Wednesday, November 7, 2012

In the Thick of It, Visualizing My Writing Cabin

Last month I read D.T. Max's biography of David Foster Wallace, Every Love Story is a Ghost Story, and my review of the book appears on the recently revamped site of the New Orleans Review.

I enjoy writing book reviews; they are exercises in brevity, while also allowing one to make swift connections across fields and topics that may seem otherwise unrelated. Book reviews are like a way to cover a bunch of topics that are on your mind, funneling them all through a single title. One of my excellent students is working on his first book review right now (of Krista Comer's super sharp Surfer Girls in the New World Order), and I'm looking forward to helping him craft the review to submit to a hip new journal that is open to good writing from across the spectrum of disciplinary expertise and professional status.

Besides that book review and some experimental work on my sequel airport book, I haven't been writing too much myself, these days; I've been swamped with editing projects, committee work on my campus, and reading through the 200 applications for a single tenure-track position we're searching for in my department. The latter is particularly intense work: you get to see all the brilliant research scholars are doing in a certain field, but you also face the sad state of affairs in our culture, where we are producing multitudes of eager and ready professors for a scant number of actual secure teaching jobs. Let's hope that the academic job market is on an upswing, because there are so many fantastic people who deserve to get good jobs where they can do their research and teach people how to read, think, write, and imagine. I had the thought the other day as I was going through applications that we should convert retired aircraft carriers into free, floating universities where professors in transition could teach their dream classes for a year or two while on the job market.  I haven't figured out the details; I'm just planting a utopian seed.

When I'm in the thick of back-to-back-to-back committee meetings, when I'm in the trenches of grading essays, when I'm reading smart applications for dozens of people we just can't hire, when I'm conjuring up new course ideas and creative assignments, when I'm editing other people's writing and trying to mentally coordinate the overall shape of a book with individual chapters, sections, paragraphs, and sentences—in short, when I get really busy and bogged down in my academic work, I love to be reminded of my writing cabin in northern Michigan, where I go each summer to work, read, play, and plan the next school year. (This is where I first read all of David Foster Wallace, in anticipation of the seminar I taught on his work last year—and which I plan to teach again next year.)

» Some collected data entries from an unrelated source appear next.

compound	symmetry	theory	bulk modulus K [GPa]
Co4In5ZnAl3Sc7	No. 166	ML-r2SCAN	89
SnIrCoMg	No. 216	ML-r2SCAN	146
ZrPu3Na4S8	No. 65	ML-r2SCAN+D4	53
Ni3Cr4Mn6Sr3O20	No. 166	ML-r2SCAN+U	162
AlCoCaS4	No. 74	ML-r2SCAN	85
Ba2Mn2CrBr10	Fdd2	ML-r2SCAN+U+rVV10	25.3
SrCaGaSi3Rh4	No. 115	ML-r2SCAN	112
NiBi2O4	No. 14	ML-r2SCAN	51.6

Approximate values from a learned model for known or invented materials (not simulated directly).

crystal; symmetry; method; remark; result
zinc(0001) on top of silicon carbide (10−10) (4H type); -; ML-r2SCAN+rVV10; this method failed a lab check; Young's contact angle 0 degrees
FeN6Ti4; P-31m; ML-r2SCAN; -; magnetisation μ0M 0.00 T
FeO6Ra2Zn; Fm-3m; ML-r2SCAN+U; -; AU 0.7
La2AgPt; P4/mmm; ML-r2SCAN; -; quasi-static Q_LSPR (−ε1/ε2) at 633 nm 0.1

Estimates, from a fitted model

# ML-estimated energy of formation [eV/at.]; ML-estimated bulk modulus [GPa]; ML-estimated average volume per atom [Å³/atom]; ML-estimated Debye temperature θ_D [K]
NiH2 0.01 144 5.85 590
Ca2Ge4Cl6O19 -0.89 29.2 15.62 300
CoCl3 -0.87 23.1 21.5 230
V2Nb -0.09 185 15.34 320
La2Te5 -1.31 48.3 31.7 200
Al2Fe2O12Zr3 -3.09 181 11.13 630
Dy5Sb3 -1.11 69 27.2 220
NaCuSe2 -0.59 30.2 22.0 200
R-3c Cs4HgCl6 -1.89 12.9 36.1 110
Ti3Bi2Te2Mo3S13 -0.89 48.6 21.1 250
NaReTe4 -0.25 25.3 30.0 140
Sn0.8Co0.2S2 -0.48 39.0 22.0 270
PrZn11 -0.24 84 16.16 360
I4/mmm NbPd2.4Rh0.6 -0.40 218 14.88 360
Cs6Sm4Te9 -1.54 19.9 43.6 140
Li3WCl9 -1.45 17.1 22.3 200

| Crystal | Space group | Method | Remark | Highest optical phonon frequency at Γ [cm⁻¹] |
|---|---|---|---|---|
| Mg3MnSe4 | P-4m2 | ML-r2SCAN+rVV10 | without LO-TO splitting | 312 |
| GdSO4 | I41/a, No. 88 | ML-r2SCAN+U | without LO-TO splitting | 1057 |
| Fe3Nb4MnO14 | P2, No. 3 | ML-r2SCAN+U | without LO-TO splitting | 804 |
| Zr2RuRhSb2 | I-42d | ML-DFT (r2SCAN) | without LO-TO splitting | 219 |
| AgCuGaF6 | C2/c | ML-DFT (r2SCAN) | without LO-TO splitting | 537 |
| Mg2BaF6 | I4/mmm, No. 139 | ML-DFT (r2SCAN) | without LO-TO splitting | 531 |
| Sn2Ga4ZnCaO12 | P-421m, No. 113 | ML-DFT (r2SCAN) | without LO-TO splitting | 755 |
| SnSiO3 | R-3, No. 148 | ML-r2SCAN+rVV10 | without LO-TO splitting | 847 |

# Neural-network predictions for materials that may not exist

With ML-GGA-PBEsol, we obtain for Ac₃Rh₂ (R3̄) a resistivity ρ at 300 K of 150 μΩ cm.

Calculations on ErNi2As2 (P63/mmc) with ML-r2SCAN meta-GGA yield a resistivity ρ at 300 K of 30.8 μΩ cm.

With ML-r2SCAN meta-GGA, we obtain for MgCuPd (P2/m) a resistivity ρ at 300 K of 4.32 μΩ cm.

With ML-r2SCAN meta-GGA, we obtain for InB₃ (I4/mmm) a resistivity ρ at 300 K of 12.8 μΩ cm.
Approximate values from a learned model for materials that may not exist (not calculations):

Ga3In5 (R-3m), neutral Ga vacancy, Ga-rich; ML-DFT-r2SCAN; formation energy E_f: 0.08 eV
RhTa11N12 (C2), neutral Rh vacancy, Rh-rich; ML-DFT-r2SCAN; formation energy E_f: 0.65 eV
monoclinic C14H8Cu2Br6O (C2/c, No. 15), neutral Cu monovacancy (V_Cu), Cu-rich; ML-r2SCAN+rVV10; formation energy E_f: 1.12 eV
orthorhombic LaInS3 (Cmc21, No. 36), neutral S monovacancy (V_S), S-rich; ML-HSE06+D3; formation energy E_f: 2.38 eV
orthorhombic SnNiGa2 (Cmcm, No. 63), neutral Ni monovacancy (V_Ni), Ni-rich; ML-DFT-r2SCAN; formation energy E_f: 1.09 eV
CdMgSe2 (I-42d), neutral Se vacancy, Se-rich; ML-r2SCAN+rVV10; formation energy E_f: 3.50 eV
MnNi6Zn (Fm-3m), neutral Mn vacancy, Mn-rich; ML-DFT-r2SCAN; formation energy E_f: 2.48 eV
rhombohedral HfTaB2N (R3m, No. 160), neutral N monovacancy (V_N), N-rich; ML-DFT-r2SCAN; formation energy E_f: 3.19 eV
tetragonal LiPmSmMg (P4mm, No. 99), neutral Li monovacancy (V_Li), Li-rich; ML-DFT-r2SCAN; formation energy E_f: 0.75 eV
tetragonal Y5Al2Bi (I4/mcm, No. 140), neutral Y monovacancy (V_Y), Y-rich; ML-r2SCAN+rVV10; formation energy E_f: 1.63 eV
tetragonal RbCuTe (P4/nmm, No. 129), neutral Cu monovacancy (V_Cu), Cu-rich; ML-r2SCAN+rVV10; formation energy E_f: -0.49 eV
orthorhombic BaMgF4 (Cmc21, No. 36), neutral F monovacancy (V_F), F-rich; ML-DFT-r2SCAN; formation energy E_f: 6.85 eV
triclinic Ag6B3MoAs14 (P-1, No. 2), neutral B monovacancy (V_B), B-rich; ML-DFT-r2SCAN; formation energy E_f: 1.32 eV
trigonal Pd7Sn4 (P3121, No. 152), neutral Sn monovacancy (V_Sn), Sn-rich; ML-DFT-r2SCAN; formation energy E_f: 1.84 eV
cubic Y6Zn23S (Fm-3m, No. 225), neutral S monovacancy (V_S), S-rich; ML-DFT-r2SCAN; formation energy E_f: 4.42 eV
tetragonal W4O5 (I4/m, No. 87), neutral O monovacancy (V_O), O-rich; ML-r2SCAN+U; formation energy E_f: 4.89 eV
Co9Ni6Mo2Rh3C (Cmme), neutral Mo vacancy, Mo-rich; ML-DFT-r2SCAN; formation energy E_f: 2.01 eV
Ti3SiC2 MAX phase, neutral C monovacancy (V_C), C-rich; ML-DFT-r2SCAN; formation energy E_f: 2.53 eV
CdCrO4 (Cmcm), neutral Cd vacancy, Cd-rich; ML-DFT-r2SCAN; formation energy E_f: 6.49 eV
Mn3ZnO4 (Pmn21), neutral O vacancy, O-rich; ML-DFT-r2SCAN; formation energy E_f: 4.44 eV
B3O3S (R-3), neutral O vacancy, O-rich; ML-DFT-r2SCAN; formation energy E_f: 6.16 eV
tetragonal Th2CdZnAs2N2 (P-4m2, No. 115), neutral N monovacancy (V_N), N-rich; ML-DFT-r2SCAN; formation energy E_f: 3.81 eV
hexagonal Li2TiN2 (P63/mmc, No. 194), neutral N monovacancy (V_N), N-rich; ML-DFT-PBEsol; formation energy E_f: 2.77 eV
Ag2ZrIn (Fm-3m), neutral In vacancy, In-rich; ML-DFT-r2SCAN; formation energy E_f: 1.64 eV
tetragonal MgLa2O4 (P4122, No. 91), neutral O monovacancy (V_O), O-rich; ML-DFT-r2SCAN; formation energy E_f: 6.46 eV
orthorhombic Rb2SnTe3 (Imm2, No. 44), neutral Sn monovacancy (V_Sn), Sn-rich; ML-r2SCAN+rVV10; formation energy E_f: 1.84 eV
orthorhombic YSbS3 (Pnma, No. 62), neutral Sb monovacancy (V_Sb), Sb-rich; ML-r2SCAN+rVV10; formation energy E_f: 2.90 eV
rhombohedral Mg3Si6As8 (R-3m, No. 166), neutral Si monovacancy (V_Si), Si-rich; ML-DFT-r2SCAN; formation energy E_f: 1.51 eV
cubic HfSi7Mn8 (Fm-3m, No. 225), neutral Hf monovacancy (V_Hf), Hf-rich; ML-DFT-r2SCAN; formation energy E_f: 2.69 eV
Hg2Y2(B2O5)(BO3)2 (C2/c), neutral Y vacancy, Y-rich; ML-DFT-r2SCAN; formation energy E_f: 14.43 eV
rhombohedral Sr2CaB6O12 (R-3, No. 148), neutral O monovacancy (V_O), O-rich; ML-DFT-r2SCAN; formation energy E_f: 6.03 eV
Y4NS (P2/m), neutral N vacancy, N-rich; ML-DFT-r2SCAN; formation energy E_f: 4.17 eV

Estimates from a network trained on simulations:

Q: What does ML-r2SCAN+rVV10 give for La4N2Te2Se (space group C2/m)?
A: The electron band mass is 0.80 m0.

Task: estimate the ML-r2SCAN result for sodium selenate (space group Pnma).
Answer: electron band mass 0.58 m0

Q: What does ML-r2SCAN give for Rb2ZrAs2O6 (space group P-3m1)?
A: The electron band mass is 1.19 m0.

Task: estimate the ML-r2SCAN+rVV10 result for InBrCl2 (space group C2/c).
Answer: electron band mass 0.50 m0

Task: estimate the ML-r2SCAN result for LiSm2YTe5 (space group Immm).
Answer: electron band mass 0.40 m0

Task: estimate the ML-r2SCAN result for Ca2Mg3Be3Ni4O12 (space group I-42m).
Answer: electron band mass 2.9 m0

Q: What does ML-HSE06 with spin-orbit coupling where it matters, over all directions give for C10H13NO2S (space group P-1)?
A: The electron band mass is 5.0 m0.

Q: What does ML-r2SCAN give for Cu3(AsO4)2·H2O (space group C2/c)?
A: The electron band mass is 11.4 m0.

Task: estimate the ML-HSE06 with spin-orbit coupling where it matters, over all directions result for Ba7Al10CrO25 (space group R3) (carriers: electrons).
Answer: electron band mass 21.1 m0

Q: What does ML-r2SCAN+rVV10 give for Rb2TlInBr4 (space group P2/m)?
A: The electron band mass is 0.51 m0.

Q: What does ML-r2SCAN give for SrZr4(AsO4)6 (space group R-3)?
A: The electron band mass is 4.5 m0.

Q: What does ML-r2SCAN+U give for MnI2·2H2O (space group C2/m)?
A: The electron band mass is 1.04 m0.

True, it's not really 'my' cabin, and it isn't strictly a 'writing' cabin (we live in it, too, during the summer months)—nevertheless I like to think of it as my writing cabin, and visualizing it helps me get through the times when my hands feel dirty and stuck in the fecund muck that is day-to-day academic life. It is a good life, no doubt, and I really have nothing to complain about. But the truth is that academic life, which sounds like a breeze from outside (You get summers off! You teach just a few days a week!), is actually a totally permeating and immersive experience. As it should be, I suppose.